Just a Theory

Black lives matter

Posts about GitHub Workflows

Accelerate Perl Github Workflows with Caching

I’ve spent quite a few hours evenings and weekends recently building out a comprehensive suite of GitHub Actions for Sqitch. They cover a dozen versions of Perl, nearly 70 database versions amongst nine database engines, plus a coverage test and a release workflow. A pull request can expect over 100 actions to run. Each build requires over 100 direct dependencies, plus all their dependencies. Installing them for every build would make any given run untenable.

Happily, GitHub Actions include a caching feature, and thanks to a recent improvement to shogo82148/actions-setup-perl, it’s quite easy to use in a version-independent way. Here’s an example:

name: Test
on: [push, pull_request]
jobs:
  OS:
    strategy:
      matrix:
        os: [ ubuntu, macos, windows ]
        perl: [ 'latest', '5.34', '5.32', '5.30', '5.28' ]
    name: Perl ${{ matrix.perl }} on ${{ matrix.os }}
    runs-on: ${{ matrix.os }}-latest
    steps:
      - name: Checkout Source
        uses: actions/checkout@v2
      - name: Setup Perl
        id: perl
        uses: shogo82148/actions-setup-perl@v1
        with: { perl-version: "${{ matrix.perl }}" }
      - name: Cache CPAN Modules
        uses: actions/cache@v2
        with:
          path: local
          key: perl-${{ steps.perl.outputs.perl-hash }}
      - name: Install Dependencies
        run: cpm install --verbose --show-build-log-on-failure --no-test --cpanfile cpanfile
      - name: Run Tests
        env: { PERL5LIB: "${{ github.workspace }}/local/lib/perl5" }
        run: prove -lrj4

This workflow tests every permutation of OS and Perl version specified in jobs.OS.strategy.matrix, resulting in 15 jobs. The runs-on value determines the OS, while the steps section defines steps for each permutation. Let’s take each step in turn:

  • “Checkout Source” checks the project out of GitHub. Pretty much required for any project.
  • “Setup Perl” sets up the version of Perl using the value from the matrix. Note the id key set to perl, used in the next step.
  • “Cache CPAN Modules” uses the cache action to cache the directory named local with the key perl-${{ steps.perl.outputs.perl-hash }}. The key lets us keep different versions of the local directory based on a unique key. Here we’ve used the perl-hash output from the perl step defined above. The actions-setup-perl action outputs this value, which contains a hash of the output of perl -V, so we’re tying the cache to a very specific version and build of Perl. This is important since compiled modules are not compatible across major versions of Perl.
  • “Install Dependencies” uses cpm to quickly install Perl dependencies. By default, it puts them into the local subdirectory of the current directory — just where we configured the cache. On the first run for a given OS and Perl version, it will install all the dependencies. But on subsequent runs it will find the dependencies already present, thank to the cache, and quickly exit, reporting “All requirements are satisfied.” In this Sqitch job, it takes less than a second.
  • “Run Tests” runs the tests that require the dependencies. It requires the PERL5LIB environment variable to point to the location of our cached dependencies.
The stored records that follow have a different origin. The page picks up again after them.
Calculated properties

Within r2SCAN+rVV10, CaN2 (space group Pa-3) is found to have a largest site-resolved magnetic moment of 0.35 Bohr magnetons, a saturation magnetization of 0.00 T and an energy of the lowest non-ferromagnetic order relative to the ferromagnetic state of -30.3 meV per magnetic atom.
Tl2Hg3S4 (space group R3m) was studied in DFT-PBEsol, where its formation energy equals -0.2 eV/atom.
Na15Li2Te2 (space group I4/mmm) (ISPIN = 1) was studied in DFT-PBE, where its volume per atom equals 34 A^3/atom.
Within DFT-HSE06, GaSeI (space group Pca21) is found to have a theoretical minimum direct energy gap of 2.97 eV.
Mn4TaS8 (space group Cm) was studied in DFT-r2SCAN, where its density equals 4.09 g/cm^3, its energy relative to competing phases equals 63 meV/atom and its cohesive energy (E_coh) equals 4.35 eV/atom.
Within r2SCAN+rVV10, Cs2LiBiF6 (space group Fm-3m) (ISPIN = 1) is found to have a formation energy of -2.9 eV/atom.
TiMo2N3 (space group P-3m1) was studied in DFT-PBE, where its volume per atom equals 10 A^3/atom.
NaCuNiF6 (space group R-3) was studied in r2SCAN+rVV10, where its volume per atom equals 12 A^3/atom.
Within r2SCAN+rVV10 with independent particles and HSE06's gap, at long wavelengths, Ra3Cd2O3S2 (space group R3m) (gap: HSE06, wavelength: 589, thickness: 500) is found to have a zero-frequency IPA refractive index n(0) of 2.11 and a Δn(ω→0) in the IPA of 0.112.
MnPtGe2O6 (space group Cmmm) was studied in DFT-r2SCAN, where its density equals 7.80 g/cm^3, its energy relative to competing phases equals 185 meV/atom, its cohesive energy (E_coh) equals 4.88 eV/atom and its Fermi-level density of states equals 0.06 per eV per atom.
Within DFT-r2SCAN, Cs2SnI2Br4 (space group Imm2) is found to have an electronic part of the relative permittivity at the r²SCAN level of 3.76.
ScNiPt6 (space group Fm-3m) was studied in DFT-r2SCAN, where its density equals 17.55 g/cm^3, its cohesive energy (E_coh) equals 5.89 eV/atom and its Fermi-level density of states equals 1.20 per eV per atom.
Within DFT-r2SCAN, BaAg2SiO4 (space group I222) is found to have a theoretical band gap of 1.1 eV.
PdCrCl6 (space group C2) was studied in r2SCAN+U, where its density equals 3.19 g/cm^3.
Within DFT-PBE, KBCl4 (space group Ama2) is found to have a total magnetic moment per atom of 0.0 μB/atom.
Rb2S (space group P42/mnm) was studied in r2SCAN+rVV10, where its density equals 2.43 g/cm^3 and its cohesive energy (E_coh) equals 2.67 eV/atom. Experiment gives Rb2S (Fm-3m) a density of 2.91 g/cm³ (293 K). Experiment gives Rb2S (antifluorite, Fm-3m) a cohesive energy of 189 kcal/mol, or 2.732 eV per atom.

| crystal | symmetry | case | theory | volume per atom [Å³ per atom] |
|---|---|---|---|---|
| Sc-Rh-Pt compound Sc$_3$Rh$_2$Pt | P4/mmm | - | SOGGA11 | 17.5 |
| Cu2Te2S | C2/m | - | HSE06 | 22.9 |
| PbSSeSn | R3m | at a pressure of 4.5 GPa | SevenNet-0 (machine-learned potential) | 25.4 |
| aluminum phosphide AlP | P4$_2$/mnm | - | PET-MAD-S 1.6 (machine-learned potential) | 21.5 |
| scandium zirconium vanadium antimonide ScZrV$_2$Sb$_2$ | I4mm | - | r2SCAN+SOC | 19.4 |
| zinc cadmium sulfide ZnCd$_2$S$_3$ | Cmc2$_1$ | - | PBEsol | 22.7 |
| beryllium cadmium oxide BeCdO$_2$ | Pmc2$_1$ | - | PBEsol | 10.6 |
| Ba6Se3TeS2 | C2/m | -2% biaxial strain in the (001) plane | r²SCAN | 35.7 |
{"formula": "RuF_ads → Ru_ads + F_ads on RuAl(100), Al-terminated", "xc": "r²SCAN+rVV10//rev-vdW-DF2", "remark": "the same calculation in rev-vdW-DF2 missed its lab check; an earlier saddle may be higher", "reaction barrier measured from the adsorbed reactant [eV]": 0.05}
{"formula": "the reaction CH3CH(CH2)CH3* → CH3C(CH2)CH3* + H* on Al/Ir-terminated IrAl(110)", "xc": "rev-vdW-DF2", "remark": "this method missed its lab check", "reaction barrier measured from the adsorbed reactant [eV]": 0.51}
{"formula": "TaNF* dissociation into TaF* and N* on the N-terminated ε-TaN(10-11) surface", "xc": "r²SCAN+rVV10//rev-vdW-DF2", "remark": "the same calculation in rev-vdW-DF2 missed its lab check; the saddle has no imaginary mode on a rigid slab", "reaction barrier measured from the adsorbed reactant [eV]": 1.48}
{"formula": "the reaction CH3C(C)OH* → CH3C(C)O* + H* on Ru(0001)", "xc": "rev-vdW-DF2", "remark": "this method missed its lab check", "reaction barrier measured from the adsorbed reactant [eV]": 0.60}
{"formula": "cyclo[CH(SiH)CHCHCHCH]* decomposition to adsorbed cyclopentadienyl and SiH* over Si-terminated tetragonal MoSi₂(112)", "xc": "RPBE//rev-vdW-DF2", "remark": "the surface itself rearranges; the saddle has no imaginary mode on a rigid slab", "reaction barrier measured from the adsorbed reactant [eV]": 0.24}
{"formula": "surface decomposition of CHNH* to CNH* + H* on the Si termination of TiSi₂(111) in the C54 phase", "xc": "rev-vdW-DF2", "remark": "this method missed its lab check", "reaction barrier measured from the adsorbed reactant [eV]": 1.39}
{"formula": "elementary step BH₂F* + * → BH₂* + F* on Rh(111)", "xc": "optB88-vdW//rev-vdW-DF2", "remark": "the same calculation in rev-vdW-DF2 missed its lab check; the path may rise further; only an estimate, as no saddle converged", "reaction barrier measured from the adsorbed reactant [eV]": 0.00, "transition-state energy relative to the gas-phase reactant [eV]": -0.15}
{"formula": "elementary step CH₂CN* + * → CHCN* + H* on Ni(111)", "xc": "rev-vdW-DF2", "remark": "this method missed its lab check", "reaction barrier measured from the adsorbed reactant [eV]": 0.88}
{"formula": "dissociation of adsorbed Co(cyclo[CCHCHCHCH])(CO)₂ into Co(CO)₂* and cyclo[CCHCHCHCH]* on Co(0001)", "xc": "RPBE//rev-vdW-DF2", "reaction barrier measured from the adsorbed reactant [eV]": 0.94}
{"formula": "reaction Ti(CH3CH(CH3)OH)(CH3CH(CH3)O)(NH)* → Ti(CH3CH(CH3)O)(NH)* + CH3CH(CH3)OH* on N/Ti-terminated TiN(100)", "xc": "RPBE//rev-vdW-DF2", "reaction barrier measured from the adsorbed reactant [eV]": 0.37}
{"formula": "H₂O(ads) → OH(ads) + H(ads) on Si-terminated tetragonal WSi₂(112)", "xc": "optB88-vdW//rev-vdW-DF2", "remark": "the same calculation in rev-vdW-DF2 missed its lab check", "reaction barrier measured from the adsorbed reactant [eV]": 0.39, "transition-state energy relative to the gas-phase reactant [eV]": -0.04}
{"formula": "dissociation of adsorbed SiClF into SiCl* and F* on Si-terminated TaSi₂(10-12)", "xc": "optB88-vdW//rev-vdW-DF2", "remark": "the same calculation in rev-vdW-DF2 missed its lab check; the surface itself rearranges", "reaction barrier measured from the adsorbed reactant [eV]": 0.38}
{"formula": "reaction cyclo[C(C)CCHCHCH]* → CCHCHCHCC* on Al/Sc-terminated Al₃Sc(111)", "xc": "optB88-vdW//rev-vdW-DF2", "remark": "the same calculation in rev-vdW-DF2 missed its lab check", "reaction barrier measured from the adsorbed reactant [eV]": 0.68}
{"formula": "elementary step HCOO* + * → CO₂* + H* on Mo(111)", "xc": "rev-vdW-DF2", "remark": "this method missed its lab check; the path may rise further; only an estimate, as no saddle converged", "reaction barrier measured from the adsorbed reactant [eV]": 0.38}
{"formula": "fragmentation of surface-bound C₂H₅ into surface-bound CH₃ and CH₂ on the (001) face of beta-Mo₂N terminated by molybdenum and nitrogen", "xc": "RPBE//rev-vdW-DF2", "reaction barrier measured from the adsorbed reactant [eV]": 1.26}
{"formula": "the reaction HCOOH* → HCOO* + H* on Ir(211)", "xc": "rev-vdW-DF2", "remark": "this method missed its lab check", "reaction barrier measured from the adsorbed reactant [eV]": 0.24, "transition-state energy relative to the gas-phase reactant [eV]": -0.87}
{"formula": "the reaction W(CH3NCH2)(N(CH3)2)* → W(N(CH3)2)* + CH3NCH2* on W(110)", "xc": "r²SCAN+rVV10//rev-vdW-DF2", "remark": "the same calculation in rev-vdW-DF2 missed its lab check", "reaction barrier measured from the adsorbed reactant [eV]": 1.29}
{"formula": "dissociation of adsorbed CH₂C into CHC* and H* on Si-terminated CoSi₂(111)", "xc": "RPBE//rev-vdW-DF2", "reaction barrier measured from the adsorbed reactant [eV]": 1.31}
{"formula": "reaction SiH2Cl2* → SiH2Cl* + Cl* on Si-terminated ZrSi2(021) (axes c < a < b)", "xc": "r²SCAN+rVV10//rev-vdW-DF2", "remark": "the same calculation in rev-vdW-DF2 missed its lab check; DFT didn't follow the whole path", "reaction barrier measured from the adsorbed reactant [eV]": 0.22, "transition-state energy relative to the gas-phase reactant [eV]": -0.24}
{"formula": "decomposition of adsorbed SiIN(C(CH₃)(NCH(CH₃)₂))(CH(CH₃)₂) to adsorbed N,N'-diisopropylacetamidinate and adsorbed SiI on the Ni termination of δ-Ni₂Si(100) (indexed with b < a < c)", "case": "iPr-amd: N,N'-diisopropylacetamidinate", "xc": "rev-vdW-DF2", "remark": "this method missed its lab check; the surface itself rearranges; the barrier may be too low, as DFT didn't follow the whole path", "reaction barrier measured from the adsorbed reactant [eV]": 0.79}
{"formula": "reaction RuI* → Ru* + I* on Ru/Si-terminated CsCl-type RuSi(110)", "xc": "rev-vdW-DF2", "remark": "this method missed its lab check", "reaction barrier measured from the adsorbed reactant [eV]": 0.51}
{"formula": "reaction Al(acac)* → Al* + acac* on Al/Co-terminated CoAl(110)", "case": "acac: acetylacetonate", "xc": "r²SCAN+rVV10//rev-vdW-DF2", "remark": "the same calculation in rev-vdW-DF2 missed its lab check; the slab's lower magnetic state isn't used", "reaction barrier measured from the adsorbed reactant [eV]": 1.93}
{"formula": "SiH₂Cl₂* → SiH₂Cl* + Cl* on Co/Si-terminated CoSi(100)", "xc": "RPBE//rev-vdW-DF2", "remark": "it probably has a faster way to split", "reaction barrier measured from the adsorbed reactant [eV]": 0.38, "transition-state energy relative to the gas-phase reactant [eV]": -0.34}
{"formula": "dissociation of adsorbed SiI₂OH into SiIOH* and I* on Si-terminated Mo₃Si(110)", "xc": "optB88-vdW//rev-vdW-DF2", "remark": "the same calculation in rev-vdW-DF2 missed its lab check", "reaction barrier measured from the adsorbed reactant [eV]": 0.17}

Calculated properties

## MgCrV(PO4)2F2 (P-1)
r2SCAN+U results
K0: 105 GPa

## InVSbF6 (P3)
r2SCAN+U+rVV10 results
elastic stiffness constant C15: -5.6 GPa

## Ni6GaAl (P4/mmm)
DFT-r2SCAN results
ρλ figure of merit along the worst transport axis: 13.3 ×10⁻¹⁶ Ω m²
transport spin polarization Pt: 6 %

## La2MgMnO6 (C2/m)
r2SCAN+U results
mean atoms-in-molecules (AIM) charge on La: 2.15 e
mean atoms-in-molecules (AIM) charge on Mg: 1.75 e
mean atoms-in-molecules (AIM) charge on Mn: 2.00 e
mean atoms-in-molecules (AIM) charge on O: -1.34 e

## coronene (C24H12) (P2_1/c)
r2SCAN+rVV10 results
me* (DOS): 4.6 m_e
NC (300 K): 2.5e+20 per cm³
energy separation between the two lowest conduction bands: 0.00 eV
mh: 4.3 m_e
effective hole mass for density of states calculations: 7.2 m_e
effective density of states at the valence band edge at room temperature: 4.9e+20 per cm³

## C22H24CuN14O6 (P-1)
r2SCAN+rVV10 results
volume per atom: 9.4 Å³/atom

## Ti2PdC (R3m)
DFT-r2SCAN results
mean atoms-in-molecules (AIM) charge on Ti: 1.53 e
mean atoms-in-molecules (AIM) charge on Pd: -1.02 e
mean atoms-in-molecules (AIM) charge on C: -2.04 e

## Ti4CoZn (P4/mmm)
DFT-r2SCAN results
ε2^inter(0.5 eV): 49
ε2^inter(0.75 eV): 38
ε2^inter(1 eV): 37
ε2^inter(1.25 eV): 32
ε2^inter(1.5 eV): 27
ε2^inter(2 eV): 29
First-principles data

When rocksalt scandium monoselenide (Fm-3m, #225) is calculated with PET-MAD-S 1.6 (machine-learned potential) (remark: without LO-TO splitting), the maximum zone-center phonon frequency (no LO-TO splitting) is 249 cm⁻¹.
When ordered Sn0.25Si0.75 (P3m1, #156) is calculated with GFN1-xTB (tight binding) (remark: without LO-TO splitting), the maximum zone-center phonon frequency (no LO-TO splitting) is 448 cm⁻¹.
We ran PET-MAD-S 1.6 (machine-learned potential) on AlCu (P-6m2, #187) (+1% uniaxial strain along [1-100]) (remark: without LO-TO splitting) and found that its maximum zone-center phonon frequency (no LO-TO splitting) is 312 cm⁻¹.
We ran r²SCAN on WN2 (tungsten dinitride) (P-6m2, #187) (+2% uniaxial strain along [1-100], other dimensions held) (remark: without LO-TO splitting) and found that its maximum zone-center phonon frequency (no LO-TO splitting) is 1055 cm⁻¹.
We ran GFN1-xTB (tight binding) on Si3Ge2Sn (P3m1) (+1.2% biaxial strain in the (0001) plane) (remark: without LO-TO splitting) and found that its maximum zone-center phonon frequency (no LO-TO splitting) is 397 cm⁻¹.
We ran LDA on PbSiAs2 (R3m) (remark: without LO-TO splitting) and found that its maximum zone-center phonon frequency (no LO-TO splitting) is 441 cm⁻¹.
We ran PET-OMAD-S (machine-learned potential) on Ga3V3N8 (P-6, #174) (remark: without LO-TO splitting) and found that its maximum zone-center phonon frequency (no LO-TO splitting) is 917 cm⁻¹.
We ran SevenNet-0 (machine-learned potential) on Ba2MnCoO6 (P4/mmm) (remark: without LO-TO splitting) and found that its maximum zone-center phonon frequency (no LO-TO splitting) is 446 cm⁻¹.
We ran GGA-PBE on rutile SnO2 (P42/mnm) (+1.5% biaxial strain in the (001) plane) (remark: without LO-TO splitting) and found that its maximum zone-center phonon frequency (no LO-TO splitting) is 682 cm⁻¹. When unstrained SnO2 (rutile, P42/mnm) is measured, the highest zone-centre phonon is 782 cm⁻¹ (single crystal, B2g).
When Ta2NbN3 (R32, #155) (-1.6% biaxial strain in the (10-10) plane) is calculated with SevenNet-l3i5 (machine-learned potential) (remark: without LO-TO splitting), the maximum zone-center phonon frequency (no LO-TO splitting) is 597 cm⁻¹.
When Cd3Sb2 (Pn-3m, #224) is calculated with GGA-PBEsol (remark: without LO-TO splitting), the maximum zone-center phonon frequency (no LO-TO splitting) is 136 cm⁻¹.
We ran SevenNet-l3i5 (machine-learned potential) on LiBSiS4 (I-4, #82) (remark: without LO-TO splitting) and found that its maximum zone-center phonon frequency (no LO-TO splitting) is 610 cm⁻¹.
We ran PET-OMat-S (machine-learned potential) on SnPbGe2 (Cm, #8) (remark: without LO-TO splitting) and found that its maximum zone-center phonon frequency (no LO-TO splitting) is 206 cm⁻¹.
When CsCl-type TaMo (+1.8% shear strain between [001] and [110]) is calculated with EAM (force field) (remark: without LO-TO splitting), the maximum zone-center phonon frequency (no LO-TO splitting) is 181 cm⁻¹.
We ran PET-OMAD-S+D3(BJ) (machine-learned potential) on gray selenium (Se) (-4.5% uniaxial strain along [1-100]) (remark: without LO-TO splitting) and found that its maximum zone-center phonon frequency (no LO-TO splitting) is 239 cm⁻¹. As measured, unstrained Se (chain-structured selenium, P3121) has a highest zone-centre phonon of 236 cm⁻¹ (powder, Raman spectroscopy).
We ran MACE-MPA-0 (machine-learned potential) on Pb2NbTiO6 (P4/mmm, #123) (remark: without LO-TO splitting) and found that its maximum zone-center phonon frequency (no LO-TO splitting) is 455 cm⁻¹.
When ZrWN (Cm, #8) is calculated with PET-MAD-S 1.6 (machine-learned potential) (remark: without LO-TO splitting), the maximum zone-center phonon frequency (no LO-TO splitting) is 622 cm⁻¹.
When a nanosheet of TaSnS4 (on the lattice of TaSnSe4) is calculated with GGA-PBE (remark: without LO-TO splitting), the maximum zone-center phonon frequency (no LO-TO splitting) is 323 cm⁻¹.
When a nanosheet of WTe2 (tungsten(IV) telluride) (-0.8% biaxial strain in its plane) is calculated with GGA-PBEsol (remark: without LO-TO splitting), the maximum zone-center phonon frequency (no LO-TO splitting) is 248 cm⁻¹.
We ran GGA-PBEsol on In2YAlN4 (Pm, #6) (remark: without LO-TO splitting) and found that its maximum zone-center phonon frequency (no LO-TO splitting) is 657 cm⁻¹.
We ran GFN1-xTB (tight binding) on hexagonal indium mononitride (+1.5% biaxial strain in the (0001) plane, other dimensions held) (remark: without LO-TO splitting) and found that its maximum zone-center phonon frequency (no LO-TO splitting) is 418 cm⁻¹. Experiment gives InN (F-43m) a highest zone-centre phonon of 457 cm⁻¹ (film, Raman scattering).
We ran PET-OMat-S (machine-learned potential) on Ge3Si5C5Sn3 (R3m, #160) (remark: without LO-TO splitting) and found that its maximum zone-center phonon frequency (no LO-TO splitting) is 747 cm⁻¹.
We ran GGA-PBEsol on RbCaInP2 (P-4m2, #115) (-1.2% biaxial strain in the (001) plane) (remark: without LO-TO splitting) and found that its maximum zone-center phonon frequency (no LO-TO splitting) is 325 cm⁻¹.
When SnHfS4 (P-3m1, #164) (on the lattice of SnPtS4) is calculated with PET-OMAD-S+D3(BJ) (machine-learned potential) (remark: doubtful: it relaxed to a cell whose proportions differ from the given one's by over 8%; without LO-TO splitting), the maximum zone-center phonon frequency (no LO-TO splitting) is 375 cm⁻¹.
When SrSnTi2O6 (P4/mmm, #123) is calculated with MACE-MPA-0 (machine-learned potential) (remark: without LO-TO splitting), the maximum zone-center phonon frequency (no LO-TO splitting) is 684 cm⁻¹.
When TlAlSb2 (P-4m2) (+3% shear strain between [100] and [001]) is calculated with PET-OMAD-S (machine-learned potential) (remark: without LO-TO splitting), the maximum zone-center phonon frequency (no LO-TO splitting) is 293 cm⁻¹.
When MgScAlO4 (R3m) (+1.5% biaxial strain in the (0001) plane, other dimensions held) is calculated with GGA-PBE (remark: without LO-TO splitting), the maximum zone-center phonon frequency (no LO-TO splitting) is 686 cm⁻¹. Experimentally, unstrained MgScAlO4 (alloy, R-3m) has a highest zone-centre phonon of 840 cm⁻¹ (polarised Raman scattering).
When a nanosheet of SnZnTe2 (+1.5% biaxial strain in its plane) is calculated with GGA-PBE (remark: without LO-TO splitting), the maximum zone-center phonon frequency (no LO-TO splitting) is 189 cm⁻¹.
When ordered TiSi0.5Ge0.5 (C2/m, #12) (-1% biaxial strain in the (001) plane) is calculated with GGA-PBEsol (remark: without LO-TO splitting), the maximum zone-center phonon frequency (no LO-TO splitting) is 362 cm⁻¹.
When GaVC2 (R3m, #160) is calculated with GGA-PBE (remark: without LO-TO splitting), the maximum zone-center phonon frequency (no LO-TO splitting) is 778 cm⁻¹.
We ran PBE+D3(BJ) on WCrO6 (Pm, #6) (remark: without LO-TO splitting) and found that its maximum zone-center phonon frequency (no LO-TO splitting) is 1031 cm⁻¹.
We ran MACE-MPA-0 (machine-learned potential) on PtPd3Si4 (Amm2) (remark: without LO-TO splitting) and found that its maximum zone-center phonon frequency (no LO-TO splitting) is 342 cm⁻¹.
Compound & Space group & experiment & Theory & Result \\
\hline
KTlI$_2$ & P4/mmm & - & MACE-MPA-0 (machine-learned potential) & bulk modulus 14 GPa \\
NaCl & - & volume 22.43 Å³/atom (diffraction) & PBE+SOC & volume 23 Å³/atom \\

At the transition-state theory on HSE06-D3(BJ)//r2SCAN+rVV10 level, HfCl4 adsorbed on NH2-functionalized α-cristobalite SiO2(101) (4.9 groups nm⁻²) (1.63 nm² slab cell, gas phase at 10 Pa) (remark: not checked against measurements; the slab has a lower form; the surface is metastable, as it has a lower form) shows a log10 of the equilibrium fractional coverage by the intact molecule, ignoring reactions (250 °C) of 0.0.
According to RPBE//rev-vdW-DF2, the step in which adsorbed CCH2CHC and adsorbed O react to give adsorbed CCHCHC and adsorbed OH on Rh(211) (remark: not checked against measurements) has a reaction energy (each species adsorbed separately) of -0.33 eV.
At the HSE06 on r2SCAN geometries level, an O atom (bonded to 1 In, 1 Ga and 2 Zn; 2.82 Å from the defect) at an O vacancy (charge +2; the missing O was bonded to 1 In, 1 Ga and 1 Zn; nearest metals In at 2.2 Å, Zn at 2.3 Å, Ga at 2.8 Å, Zn at 3.1 Å and Zn at 3.4 Å) in amorphous InGaZnO_x (In/Ga/Zn molar ratio 1/1/4) (remark: such values missed their lab check; a learned potential made the glass) shows a quadrupole coupling C_Q of ¹⁷O of 3.32 MHz.
According to GGA-PBEsol, Mn at the (11-21)[1-100] symmetric tilt grain boundary in hcp Ru (substituting for Ru, 2.39 solute atoms per nm²) has a magnetic moment of the Mn solute of 2.26 μB.
According to r2SCAN meta-GGA, a niobium interstitial (Nb_i) in diamond cubic Si (μ_tot(q = 0) = 1 μB, μ_tot(q = -1) = 0 μB) (remark: such energies were too low in their lab check) has a vertical emission energy if radiative (electron capture at charge 0) of 0.07 eV, a vertical photoionization energy (electron release from charge -1) of 0.19 eV, a vertical emission energy if radiative (hole capture at charge -1) of 0.58 eV and a vertical photoionization energy (hole release from charge 0) of 0.70 eV.
According to PBE0-D3(BJ)//ωB97X-D3(BJ), the reactant complex for gas-phase oxidative addition of SiH4 to NiCl2 to give NiH(SiH3)Cl2 (triplet spin state) (remark: not checked against measurements) has an enthalpy at 298 K relative to the separated reactants of -30.1 kJ/mol.
According to ωB97M-V//PBE0-D3(BJ), the gas-phase reaction Al(GeH3)Cl2 → AlCl2 + GeH3 (remark: not checked against measurements) has a bond dissociation enthalpy at 298 K of 287.8 kJ/mol, a Gibbs energy of reaction at 298 K and 1 bar of 247 kJ/mol, a Gibbs energy of reaction at 500 K and 1 bar of 218 kJ/mol and a Gibbs energy of reaction at 700 K and 1 bar of 189 kJ/mol.
According to PBEsol on r2SCAN geometries, an extra Cu atom in OSG (SiCOH) in which one quarter of the bridges are CH2 (defect charge +1, ensemble average over cells) (remark: not checked against measurements; the glass is a bond-switching model) has a barrier to migrate 10 Å from its lowest site of 0.73 eV.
First-principles data

Within r²SCAN+rVV10, Ca(OH)I (Pnma) is found to have a formation energy of -2.03 eV per atom.
rocksalt thorium nitride (Fm-3m, #225) was studied in DFT-PBE, where its formation energy equals -1.54 eV per atom. When it is measured, the formation enthalpy is -391.2 kJ/mol, or -2.027 eV/atom (298 K).
C1 Ca1 F4 Y2 (R-3m, #166) was studied in DFT-HSE06, where its net magnetic moment equals 0.00 μB per atom.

That’s the whole deal. The first run will be the slowest, depending on the number of dependencies, but subsequent runs will be much faster, up to the seven-day caching period. For a complex project like Sqitch, which uses the same OS and Perl version for most of its actions, this results in a tremendous build time savings. CI configurations we’ve used in the past often took an hour or more to run. Today, most builds take only a few minutes to test, with longer times determined not by dependency installation but by container and database latency.